Meaningful stakeholder engagement and participation are rare. Some miners rely upon being a nation’s principal taxpayer but either lack or don’t use their leverage to push the state to repatriate a fair portion of those revenues into meaningful development for the mine’s affected communities. This generates considerable frustration and anger among local communities.
In some cases, miners are grossly underinvesting in local community development relative to others who are investing in the local economy. For example, informal investment from Chinese or other actors in local artisanal and small-scale mining (ASM) may far outstrip a mine’s CSR or community investments, so the mine can't compete, which creates a barrier to effective ASM engagement and management, as well as to strong community trust and cooperation.
There is inadequate attention to gender too, whether about how women and girls are disproportionately harmed by mining or how underinvestment in their empowerment holds back economic growth and social development. Equitable benefit sharing means gender-responsive engagement, enterprise development and community investments.
Signs of Progress
Despite these challenges, there is definitely progress! Some miners are innovating with greater equity participation for Indigenous Peoples and local communities, as well as greater integration into governance and decision-making. A mineral processor, Mwamba, in Tanzania, and a gold producer and trader, PeaceGold, in the DRC, are structured as social enterprises to ensure shared prosperity and a commitment to the enterprise by their ASM partners.
There is growing collective action in some territories, including cross-supply chain cooperation in Indonesia, DRC, and Brazil. And the IRMA standard is expanding its capture of critical minerals production, with Chinese and Indonesian enterprises now pursuing assessments.
Balancing Urgency with Responsibility
As national security dominates the global discourse, astute businesspeople are always questioning demand projections. We can minimise the risk of the acceleration of mining trading off local communities and ecosystems by:
- Tackling demand through dematerialising use. Consumer and structural decisions really matter—from choosing second-hand equipment to optimising material efficiency.
- Tackling underinvestment into critical minerals recycling infrastructure in market nations, but also in the Global South.
- Recognising that supply chain resilience and permitting times depend on building trust with and delivering meaningful impact to affected communities.
- Supporting and strengthening the capacity of human rights and environmental defenders.

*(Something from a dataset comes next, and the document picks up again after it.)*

["Ga", 0.5, 0.0, 0.1133], ["Ga", 0.6667, 0.3333, 0.1133], ["Ga", 0.8333, 0.6667, 0.1133], ["Ga", 0.8333, 0.1667, 0.1133], ["N", 0.1667, 0.6667, 0.1273], ["N", 0.3333, 1.0, 0.1273], ["N", 0.1667, 0.1667, 0.1273], ["N", 0.3333, 0.5, 0.1273], ["N", 0.5, 0.8333, 0.1273], ["N", 0.5, 0.3333, 0.1273], ["N", 0.6667, 0.6667, 0.1273], ["N", 0.8333, 1.0, 0.1273], ["N", 0.6667, 0.1667, 0.1273], ["N", 0.8333, 0.5, 0.1273], ["N", 0.0, 0.8333, 0.1273], ["N", 1.0, 0.3333, 0.1273], ["Ga", 0.1667, 0.6667, 0.17], ["Ga", 0.3333, 1.0, 0.17], ["Ga", 0.1667, 0.1667, 0.17], ["Ga", 0.3333, 0.5, 0.17], ["Ga", 0.5, 0.8333, 0.17], ["Ga", 0.5, 0.3333, 0.17], ["Ga", 0.6667, 0.6667, 0.17], ["Ga", 0.8333, 1.0, 0.17], ["Ga", 0.6667, 0.1667, 0.17], ["Ga", 0.8333, 0.5, 0.17], ["Ga", 0.0, 0.8333, 0.17], ["Ga", 1.0, 0.3333, 0.17], ["N", 0.0, 0.5, 0.184], ["N", 0.1667, 0.8333, 0.184], ["N", 0.0, 0.0, 0.184], ["N", 0.1667, 0.3333, 0.184], ["N", 0.3333, 0.6667, 0.184], ["N", 0.3333, 0.1667, 0.184], ["N", 0.5, 0.5, 0.184], ["N", 0.6667, 0.8333, 0.184], ["N", 0.5, 0.0, 0.184], ["N", 0.6667, 0.3333, 0.184], ["N", 0.8333, 0.6667, 0.184], ["N", 0.8333, 0.1667, 0.184], ["Ga", 0.0, 0.5, 0.2267], ["Ga", 0.1667, 0.8333, 0.2267], ["Ga", 0.0, 0.0, 0.2267], ["Ga", 0.1667, 0.3333, 0.2267], ["Ga", 0.3333, 0.6667, 0.2267], ["Ga", 0.3333, 0.1667, 0.2267], ["Ga", 0.5, 0.5, 0.2267], ["Ga", 0.6667, 0.8333, 0.2267], ["Ga", 0.5, 0.0, 0.2267], ["Ga", 0.6667, 0.3333, 0.2267], ["Ga", 0.8333, 0.6667, 0.2267], ["Ga", 0.8333, 0.1667, 0.2267], ["N", 0.1667, 0.6667, 0.2406], ["N", 0.3333, 1.0, 0.2406], ["N", 0.1667, 0.1667, 0.2406], ["N", 0.3333, 0.5, 0.2406], ["N", 0.5, 0.8333, 0.2406], ["N", 0.5, 0.3333, 0.2406], ["N", 0.6667, 0.6667, 0.2406], ["N", 0.8333, 1.0, 0.2406], ["N", 0.6667, 0.1667, 0.2406], ["N", 0.8333, 0.5, 0.2406], ["N", 0.0, 0.8333, 0.2406], ["N", 1.0, 0.3333, 0.2406], ["H", 0.3333, 1.0, 0.2629], ["H", 0.1667, 0.1667, 0.2629], ["H", 0.3333, 0.5, 0.2629], ["H", 0.5, 0.8333, 0.2629], ["H", 0.6667, 0.6667, 0.2629], ["H", 0.6667, 0.1667, 0.2629], ["H", 0.8333, 0.5, 0.2629], ["H", 0.0, 0.8333, 0.2629], ["H", 1.0, 0.3333, 0.2629], ["N", 0.7109, 0.4645, 0.7531], ["Ti", 0.3202, 0.4086, 0.7332], ["Ti", 0.1056, 0.3108, 0.8906], ["O", 0.9792, 0.2727, 0.7005], ["O", 0.9193, 0.4127, 0.7398], ["O", 0.2419, 0.7811, 0.7145], ["O", 0.908, 0.1811, 0.8962], ["O", 0.4601, 0.4745, 0.7081], ["O", 0.1757, 0.3745, 0.797], ["O", 0.1963, 0.2367, 0.7129], ["N", 0.3355, 0.6911, 0.6562], ["Ti", 0.7977, 0.7423, 0.7809], ["O", 0.2557, 0.7834, 0.8779], ["O", 0.9736, 0.9828, 0.9599], ["O", 0.215, 0.9217, 0.7597], ["O", 0.6083, 0.3445, 0.8588], ["O", 0.9208, 0.8372, 0.9056], ["O", 0.5031, 0.1357, 0.755], ["O", 0.7413, 0.9657, 0.9243], ["Ti", 0.5166, 0.8485, 0.9409], ["Ti", 0.4139, 0.5955, 0.6797], ["O", 0.6759, 0.6972, 0.7506], ["O", 0.9226, 0.8733, 0.8479], ["O", 0.1779, 0.8436, 0.655], ["Ti", 0.8224, 0.9394, 0.8267], ["Ti", 0.6069, 0.4633, 0.834], ["O", 0.1431, 0.3334, 0.6502], ["Ti", 0.4059, 0.9608, 0.8812], ["O", 0.8102, 0.1462, 0.7598], ["Ti", 0.7648, 0.778, 0.882], ["O", 0.0442, 0.5092, 0.9599], ["O", 0.1556, 0.5551, 0.834], ["O", 0.899, 0.1216, 0.8198], ["Ti", 0.2182, 0.5642, 0.7949], ["O", 0.8693, 0.3836, 0.799], ["N", 0.871, 0.6693, 0.6496], ["Ti", 0.6421, 0.1059, 0.6773], ["Ti", 0.6379, 0.6381, 0.9458], ["O", 0.4798, 0.9963, 0.6503], ["N", 0.4974, 0.8714, 0.7563], ["O", 0.0938, 0.4816, 0.8982], ["O", 0.7331, 0.0382, 0.702], ["O", 0.4672, 0.9817, 0.7015], ["O", 0.4306, 0.4325, 0.8298], ["Ti", 0.5122, 0.3785, 0.6747], ["O", 0.4822, 0.484, 0.9612], ["O", 0.6246, 0.7841, 0.9638], ["O", 0.645, 0.1137, 0.8126], ["O", 0.3217, 0.181, 0.9609], ["Ti", 0.7625, 0.6091, 0.7275], ["O", 0.4464, 0.3191, 0.9157], ["Ti", 0.2436, 0.1376, 0.6901], ["O", 0.388, 0.0445, 0.8462], ["Ti", 0.1891, 0.5271, 0.9397], ["Ti", 0.5591, 0.1779, 0.8376], ["O", 0.0193, 0.9841, 0.6531], ["O", 0.7237, 0.6296, 0.8578], ["O", 0.2164, 0.1267, 0.8083], ["Ti", 0.3312, 0.8439, 0.6733], ["O", 0.6234, 0.6751, 0.9087], ["O", 0.5134, 0.8906, 0.9016], ["Ti", 0.4107, 0.9543, 0.7405], ["Ti", 0.5373, 0.3066, 0.7653], ["Ti", 0.1015, 0.7975, 0.7288], ["O", 0.2435, 0.4985, 0.7012], ["O", 0.8353, 0.8098, 0.6996], ["O", 0.3929, 0.6996, 0.8036], ["O", 0.6864, 0.8547, 0.6518], ["N", 0.7215, 0.9079, 0.8622], ["N", 0.8137, 0.6736, 0.9589], ["O", 0.8895, 0.1812, 0.9621], ["O", 0.3344, 0.2119, 0.6529], ["O", 0.3908, 0.3356, 0.7607], ["O", 0.0896, 0.8107, 0.8178], ["O", 0.9304, 0.7112, 0.7551], ["Ti", 0.7126, 0.03, 0.8879], ["O", 0.9494, 0.9194, 0.789], ["Ti", 0.8351, 0.2339, 0.7241], ["O", 0.538, 0.7432, 0.7016], ["O", 0.5185, 0.9884, 0.9605], ["Ti", 0.5049, 0.7286, 0.7717], ["Ti", 0.924, 0.7105, 0.8384], ["O", 0.6143, 0.1093, 0.8717], ["Ti", 0.0896, 0.4097, 0.6766], ["N", 0.4828, 0.5072, 0.6536], ["Ti", 0.8152, 0.1976, 0.7969], ["Ti", 0.1248, 0.6101, 0.8679], ["Ti", 0.9743, 0.8251, 0.943], ["Ti", 0.9235, 0.0951, 0.9347], ["O", 0.1257, 0.8321, 0.959], ["O", 0.6875, 0.8027, 0.801], ["O", 0.1589, 0.2826, 0.8563], ["Ti", 0.8375, 0.5176, 0.6707], ["O", 0.6584, 0.3667, 0.6509], ["O", 0.1221, 0.1955, 0.9193], ["O", 0.1252, 0.9421, 0.7046], ["O", 0.3449, 0.5612, 0.7573], ["O", 0.7717, 0.1611, 0.6493], ["O", 0.9814, 0.4792, 0.6553], ["Ti", 0.9788, 0.8294, 0.6737], ["Ti", 0.2479, 0.301, 0.8209], ["O", 0.5668, 0.3133, 0.8057], ["O", 0.7131, 0.2596, 0.7005], ["Ti", 0.1326, 0.9534, 0.7932], ["O", 0.9501, 0.6543, 0.7026], ["N", 0.3426, 0.6895, 0.9546], ["Ti", 0.3088, 0.3341, 0.9354], ["O", 0.6176, 0.284, 0.9598], ["O", 0.2857, 0.448, 0.9105], ["O", 0.3811, 0.0424, 0.9115], ["O", 0.4176, 0.2187, 0.7021], ["O", 0.1994, 0.3827, 0.9625], ["Ti", 0.9077, 0.5083, 0.7695], ["O", 0.7934, 0.6068, 0.8075], ["Ti", 0.71, 0.8684, 0.6896], ["O", 0.6882, 0.4999, 0.6947], ["O", 0.1029, 0.6131, 0.7752], ["O", 0.9633, 0.6169, 0.8643], ["Ti", 0.4643, 0.1937, 0.9372]]}, "structure_after_r2scan": {"lattice_angstrom": [[9.567, 5.524, 0.0], [-9.567, 5.524, 0.0], [0.0, 0.0, 45.834]], "sites_fractional": [["Ga", 0.0016, 0.4987, 0.6129], ["Ga", 0.1687, 0.8348, 0.6132], ["Ga", 0.0032, 0.0007, 0.6123], ["Ga", 0.169, 0.3369, 0.6104], ["Ga", 0.3372, 0.6702, 0.6146], ["Ga", 0.3341, 0.1731, 0.6138], ["Ga", 0.5011, 0.504, 0.6124], ["Ga", 0.6707, 0.8362, 0.6119], ["Ga", 0.5008, 0.0025, 0.6106], ["Ga", 0.6663, 0.3357, 0.6105], ["Ga", 0.8374, 0.6683, 0.6102], ["Ga", 0.8291, 0.1662, 0.6113], ["N", 0.1681, 0.6671, 0.5996], ["N", 0.3322, 0.0044, 0.5989], ["N", 0.1676, 0.1687, 0.5985], ["N", 0.3355, 0.5056, 0.5978], ["N", 0.5029, 0.8351, 0.5983], ["N", 0.4993, 0.3359, 0.5979], ["N", 0.67, 0.669, 0.598], ["N", 0.8379, 0.003, 0.5983], ["N", 0.664, 0.1691, 0.5968], ["N", 0.8368, 0.4993, 0.5975], ["N", 0.0051, 0.8364, 0.5974], ["N", 0.9984, 0.3327, 0.5982], ["Ga", 0.1671, 0.6667, 0.5564], ["Ga", 0.3327, 0.0009, 0.5561], ["Ga", 0.167, 0.1666, 0.5558], ["Ga", 0.3342, 0.5017, 0.5556], ["Ga", 0.5, 0.8329, 0.5558], ["Ga", 0.4994, 0.3334, 0.5556], ["Ga", 0.6668, 0.6668, 0.5555], ["Ga", 0.8342, 0.0003, 0.5557], ["Ga", 0.6661, 0.167, 0.5549], ["Ga", 0.8342, 0.4997, 0.5552], ["Ga", 0.0013, 0.8341, 0.5553], ["Ga", 0.9995, 0.3335, 0.5556], ["N", 0.0, 0.5, 0.5415], ["N", 0.1667, 0.8333, 0.5415], ["N", 0.0, 0.0, 0.5415], ["N", 0.1667, 0.3333, 0.5415], ["N", 0.3333, 0.6667, 0.5415], ["N", 0.3333, 0.1667, 0.5415], ["N", 0.5, 0.5, 0.5415], ["N", 0.6667, 0.8333, 0.5415], ["N", 0.5, 0.0, 0.5415], ["N", 0.6667, 0.3333, 0.5415], ["N", 0.8333, 0.6667, 0.5415], ["N", 0.8333, 0.1667, 0.5415], ["Ga", 0.0, 0.5, 0.4988], ["Ga", 0.1667, 0.8333, 0.4988], ["Ga", 0.0, 0.0, 0.4988], ["Ga", 0.1667, 0.3333, 0.4988], ["Ga", 0.3333, 0.6667, 0.4988], ["Ga", 0.3333, 0.1667, 0.4988], ["Ga", 0.5, 0.5, 0.4988], ["Ga", 0.6667, 0.8333, 0.4988], ["Ga", 0.5, 0.0, 0.4988], ["Ga", 0.6667, 0.3333, 0.4988], ["Ga", 0.8333, 0.6667, 0.4988], ["Ga", 0.8333, 0.1667, 0.4988], ["N", 0.1667, 0.6667, 0.4849], ["N", 0.3333, 1.0, 0.4849], ["N", 0.1667, 0.1667, 0.4849], ["N", 0.3333, 0.5, 0.4849], ["N", 0.5, 0.8333, 0.4849], ["N", 0.5, 0.3333, 0.4849], ["N", 0.6667, 0.6667, 0.4849], ["N", 0.8333, 1.0, 0.4849], ["N", 0.6667, 0.1667, 0.4849], ["N", 0.8333, 0.5, 0.4849], ["N", 0.0, 0.8333, 0.4849], ["N", 1.0, 0.3333, 0.4849], ["Ga", 0.1667, 0.6667, 0.4422], ["Ga", 0.3333, 1.0, 0.4422], ["Ga", 0.1667, 0.1667, 0.4422], ["Ga", 0.3333, 0.5, 0.4422], ["Ga", 0.5, 0.8333, 0.4422], ["Ga", 0.5, 0.3333, 0.4422], ["Ga", 0.6667, 0.6667, 0.4422], ["Ga", 0.8333, 1.0, 0.4422], ["Ga", 0.6667, 0.1667, 0.4422], ["Ga", 0.8333, 0.5, 0.4422], ["Ga", 0.0, 0.8333, 0.4422], ["Ga", 1.0, 0.3333, 0.4422], ["N", 0.0, 0.5, 0.4282], ["N", 0.1667, 0.8333, 0.4282], ["N", 0.0, 0.0, 0.4282], ["N", 0.1667, 0.3333, 0.4282], ["N", 0.3333, 0.6667, 0.4282], ["N", 0.3333, 0.1667, 0.4282], ["N", 0.5, 0.5, 0.4282], ["N", 0.6667, 0.8333, 0.4282], ["N", 0.5, 0.0, 0.4282], ["N", 0.6667, 0.3333, 0.4282], ["N", 0.8333, 0.6667, 0.4282], ["N", 0.8333, 0.1667, 0.4282], ["Ga", 0.0, 0.5, 0.3855], ["Ga", 0.1667, 0.8333, 0.3855], ["Ga", 0.0, 0.0, 0.3855], ["Ga", 0.1667, 0.3333, 0.3855], ["Ga", 0.3333, 0.6667, 0.3855], ["Ga", 0.3333, 0.1667, 0.3855], ["Ga", 0.5, 0.5, 0.3855], ["Ga", 0.6667, 0.8333, 0.3855], ["Ga", 0.5, 0.0, 0.3855], ["Ga", 0.6667, 0.3333, 0.3855], ["Ga", 0.8333, 0.6667, 0.3855], ["Ga", 0.8333, 0.1667, 0.3855], ["N", 0.1667, 0.6667, 0.3715], ["N", 0.3333, 1.0, 0.3715], ["N", 0.1667, 0.1667, 0.3715], ["N", 0.3333, 0.5, 0.3715], ["N", 0.5, 0.8333, 0.3715], ["N", 0.5, 0.3333, 0.3715], ["N", 0.6667, 0.6667, 0.3715],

- Building the capacity of regulators! Many permitting departments are under-resourced, with either too few people, inadequate knowledge, or a lack of access to technologies that would make them more efficient. We are most likely to address permitting issues if we equip public agencies to be excellent.
The Path Forward
To transform the mining industry, investors need to be willing to engage beyond traditional financial metrics. By advocating for higher standards, innovating new capital deployment structures, and listening to and meaningfully engaging with rightsholders, investors can ensure their systems are effective, and their impact is meaningful.
The future of responsible mining depends on this holistic approach—one that recognises that respecting people and planet isn't just good ethics, but also good business.
These remarks were part of a June 2025 panel on "Breaking with the past: Can mineral production build shared prosperity?" organised by Business & Human Rights Resource Centre and Climate Home News during London Climate Action Week.